This may be a disjointed post. I want to report on my dating experiences of the last few days but am not in a very focused or clear mental space. Please bear with me!
So, I had been emailing with this guy from an online site since before the holidays, but I went out of town, then he went out of town. We weren't able to get together until Saturday, when we met at an outdoor/indoor sports bar/game place - bocce ball, bowling, pinball, etc. Not necessarily my scene, but it ended up being fun and a nice day to be outside. When I initially saw him, I wasn't sure I was attracted. He is originally from New York/New Jersey and kind of looks that stereotype. He's kind of lean and lanky but I learned later that he works out and is into biking also. Anyway, he had a really nice warm smile and was immediately very "tuned in" to me, which is a nice contrast to other dates I have had. After we sat down, we had a lot of really good conversation about a big range of subjects, including work and family.

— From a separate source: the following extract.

Relaxed crystal structures

Si37C35 (P3m1), relaxed in r2SCAN:
{"group": "P3m1", "cell": {"a": 9.29, "c": 10.175}, "sites": [["Si", "1a", 0, 0, 0.188], ["Si", "1a", 0, 0, 0.9749], ["Si", "1b", "1/3", "2/3", 0.0025], ["Si", "1c", "2/3", "1/3", 0.0038], ["Si", "6e", 0.3329, -0.0008, 0.0018], ["Si", "1a", 0, 0, 0.5005], ["Si", "1b", "1/3", "2/3", 0.5025], ["Si", "1c", "2/3", "1/3", 0.5025], ["Si", "6e", 0.3357, 0.0006, 0.5045], ["Si", "3d", 0.1247, 0.8753, 0.2618], ["Si", "3d", 0.4447, 0.5553, 0.252], ["Si", "3d", 0.7779, 0.2221, 0.2527], ["Si", "3d", 0.1127, 0.8873, 0.7478], ["Si", "3d", 0.4444, 0.5556, 0.7531], ["Si", "3d", 0.7775, 0.2225, 0.7535], ["C", "1b", "1/3", "2/3", 0.1906], ["C", "1c", "2/3", "1/3", 0.1912], ["C", "6e", 0.3382, -0.0002, 0.19], ["C", "1a", 0, 0, 0.6887], ["C", "1b", "1/3", "2/3", 0.6903], ["C", "1c", "2/3", "1/3", 0.6909], ["C", "6e", 0.3356, 0.0012, 0.6904], ["C", "3d", 0.1138, 0.8862, 0.4466], ["C", "3d", 0.4444, 0.5556, 0.4402], ["C", "3d", 0.7779, 0.2221, 0.4405], ["C", "3d", 0.1136, 0.8864, 0.9328], ["C", "3d", 0.4443, 0.5557, 0.9402], ["C", "3d", 0.7778, 0.2222, 0.9414]]}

Two times I was really moved: once, when he shared about caring for a foster child - a three-year old girl - for nine months with his ex-girlfirend; and a second time when he shared about helping to get a program for the homeless started in the town where he lives. Uncharacteristically, I became really moved and teared-up when he shared these things. I shared a little about my desire to be a mother and that I am considering foster/adopt, and he responded positively. The other significant aspect of the evening was that I generally felt at ease and comfortable with him, and I laughed a lot. By the end of the evening, we were walking around hand-in-hand and kissed a few times, too, which was really nice. Chemistry and comfort - good combination, yes?
Moving on to round two, he texted me later that evening (it was an afternoon/early evening date), and asked me to dinner the following night. This seems a little soon, but I had told him I was in a conference all next weekend, so that contributed. I felt a bit uncertain, knowing my introverted self and that I had dance planned for earlier in the day, but I agreed. We met up last night, and the start of the date was really rocky. When I saw him, he looked different, and not good different. I think his clothes fit him differently, and then I realized later that his sweater must have been pooched out in a weird way because it looked like he had a pot belly. lol This is funny as I say it! Anyway, he doesn't have a pot belly but that was the effect. And also, I think because our previous date had gone so amazingly, there were expectations that we would pick right up where we left off. But for whatever reason, I was not in a place to do that.
Sooo, it was awkward, very awkward, for a while there. He kept trying to catch my eye and get connected and I wanted him to just be easy going and gradually reconnect through talking. It didn't help that we were trying to taste and order wine during this period, and the waitress kept interrupting. Anyway, finally we talked through it and realized that a lot of what was happening was that we are both introverts who were not grounded for different reasons. We both had extroverted, busy days. He fell asleep for a short while before meeting me and was a little out of it. I had spent a lot of time (too much time) getting ready and also watched some Gold.en Globes beforehand, from which I had to pull myself away to meet him.
After talking, and relaxing a bit, sipping wine, we did reconnect and had some good conversation as we had the day prior. And we held hands. And we walked around and kissed some, too. At the end, he said something about maybe getting together Wednesday, since we both have that night open, so we will see. I feel a little less "ga ga" than I did after our first day, but still feel very attracted and interested in him. He shared that he worked with Habi.tat for Humanity, and is still connected with them, which deeply moved me again. I think his heart is pretty amazing.
I guess time will tell. I haven't heard from him yet today but hope to later on.